Alongside-the-Database Execution

High-performance analytical procedures interface with the distributed database management system (DBMS) on the appliance in a unique way. If the input data are stored in the DBMS and the grid host is the appliance that houses the data, high-performance analytical procedures create a distributed computing environment in which an analytic process is collocated with the nodes of the DBMS. Data then pass from the DBMS to the analytic process on each node. Instead of moving across the network and possibly back to the client machine, the data pass locally between the processes on each node of the appliance.

Because the analytic processes on the appliance are separate from the database processes, the technique is referred to as alongside-the-database execution in contrast to in-database execution, where the analytic code executes in the database process.

In general, when you have a large amount of input data, you can achieve the best performance from high-performance analytical procedures if execution is alongside the database.

Before you can run alongside the database, you must distribute the data to the appliance. The following statements use the HPDS2 procedure to distribute the data set Work.simData into the mydb database on the hpa.sas.com appliance. In this example, the appliance houses a Greenplum database.


option set=GRIDHOST="green.sas.com";
libname applianc greenplm
        server  ="green.sas.com"
        user    =XXXXXX
        password=YYYYY
        database=mydb;

option set=GRIDHOST="compute_appliance.sas.com";

proc datasets lib=applianc nolist; delete simData;
proc hpds2 data=simData
           out =applianc.simData(distributed_by='distributed randomly');
  performance commit=10000 nodes=all;
  data DS2GTF.out;
     method run();
        set DS2GTF.in;
     end;
  enddata;
run;

If the output table applianc.simData exists, the DATASETS procedure removes the table from the Greenplum database because a DBMS does not usually support replacement operations on tables.

Note that the libref for the output table points to the appliance. The data set option informs the HPDS2 procedure to distribute the records randomly among the data segments of the appliance. The statements that follow the PERFORMANCE statement are the DS2 program that copies the input data to the output data without further transformations.

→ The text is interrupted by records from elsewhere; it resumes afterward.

Estimates, from a fitted model

Table. ML-estimated static dielectric constant.
SiPbSeF₆ is 14.2
O12Pr4Zr3 is 25.8
La9Al3Sb8Se24S6 is 28.7
C₁₅Ni₃Cl₇Os₂O₁₇ is 4.09
Ta₄HoHO₁₂ is 27.3
Cr₂EuTe₄ is 16.5
EuSO₄ (europous sulfate) (I4₁/a) is 9.5
CuTiO₃ (copper(II) titanate) (R3̄) is 18.9
Mo₃NaRbO₁₀ (Pnma) is 10.8
Ca₂AsHO₅ is 9.0
CaMo3O10 is 9.4
Rb₃O₄Br is 6.6
TaZnLaSrO₆ is 29.0
Sc₂ZrEuBaTe₇ is 24.8
NaGeBO4 is 6.3
K₃N₆ClO₁₀ is 5.0
MnNa₂O₃ is 10.2
P2Pb2Se5 is 38.6
LiGeErTe₄ is 15.7
Sn3S4 is 22.3
Sr₀.₃Ca₀.₇ZrO₃ is 34.2
Ga₃ErSr₄O₁₀ is 12.3
TaLaSr₂O₆ is 29.4
CrTbSb₂O₆ is 16.5
HfCuO₃ is 15.6
NiNa₂GeS₄ is 9.9
Ru₂Ga₂SiO₉ is 11.3
TlYS₃ is 16.4
Sr2Ga2Ru2S2O11 is 9.9
PbMn₀.₄₄Hf₀.₅₆O₃ is 149
Ta₂V₂Ba₅O₁₅ is 16.8
CsYbSi2O6 is 8.7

ML estimates for known or invented materials (not simulated directly):

ML-r²SCAN gives YSc3Zn6In10 [Ibam, no. 72] a hyperbolic bandwidth of 0.000 eV.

Because you loaded the data into a database on the appliance, you can use the following HPLOGISTIC statements to perform the analysis on the appliance in the alongside-the-database mode. These statements are almost identical to the first PROC HPLOGISTIC example in a previous section, which executed in single-machine mode.


proc hplogistic data=applianc.simData;
   class a b c;
   model y = a b c x1 x2 x3;
run;

The subtle differences are as follows:

  • The grid host environment variable that you specified in an OPTION SET= command is still in effect.

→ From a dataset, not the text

Neural-network predictions for known or invented materials

1. BaSrTi₂O₆(110) (I4mm) [perovskite (100)] covered by BaTe₃(001) (P4̄2₁m): ML-r²SCAN+rVV10 with HSE06 band edges VBO (BaTe₃ − BaSrTi₂O₆) 0.62 eV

  • The DATA= option in the high-performance analytical procedure uses a libref that identifies the data source as being housed on the appliance. This libref was specified in a prior LIBNAME statement.

Figure 3.5 shows the results from this analysis. The "Performance Information" table shows that the execution was in distributed mode, and the "Data Access Information" table shows that the data were accessed asymmetrically in parallel from the Greenplum database. The numeric results agree with the previous analyses, which are shown in Figure 3.1 and Figure 3.2.

Figure 3.5: Alongside-the-Database Execution on Greenplum

The HPLOGISTIC Procedure

Performance Information
Host Node compute_appliance.sas.com
Execution Mode Distributed
Number of Compute Nodes 141
Number of Threads per Node 32

Data Access Information
Data Engine Role Path
APPLIANC.SIMDATA GREENPLM Input Parallel, Asymmetric

Model Information
Data Source APPLIANC.SIMDATA
Response Variable y
Class Parameterization GLM
Distribution Binary
Link Function Logit
Optimization Technique Newton-Raphson with Ridging

Parameter Estimates
Parameter Estimate Standard
Error
DF t Value Pr > |t|
Intercept 5.7011 0.2539 Infty 22.45 <.0001
a 0 -0.01020 0.06627 Infty -0.15 0.8777
a 1 0 . . . .
b 0 0.7124 0.06558 Infty 10.86 <.0001
b 1 0 . . . .
c 0 0.8036 0.06456 Infty 12.45 <.0001
c 1 0 . . . .
x1 0.01975 0.000614 Infty 32.15 <.0001
x2 -0.04728 0.003098 Infty -15.26 <.0001
x3 -0.1017 0.009470 Infty -10.74 <.0001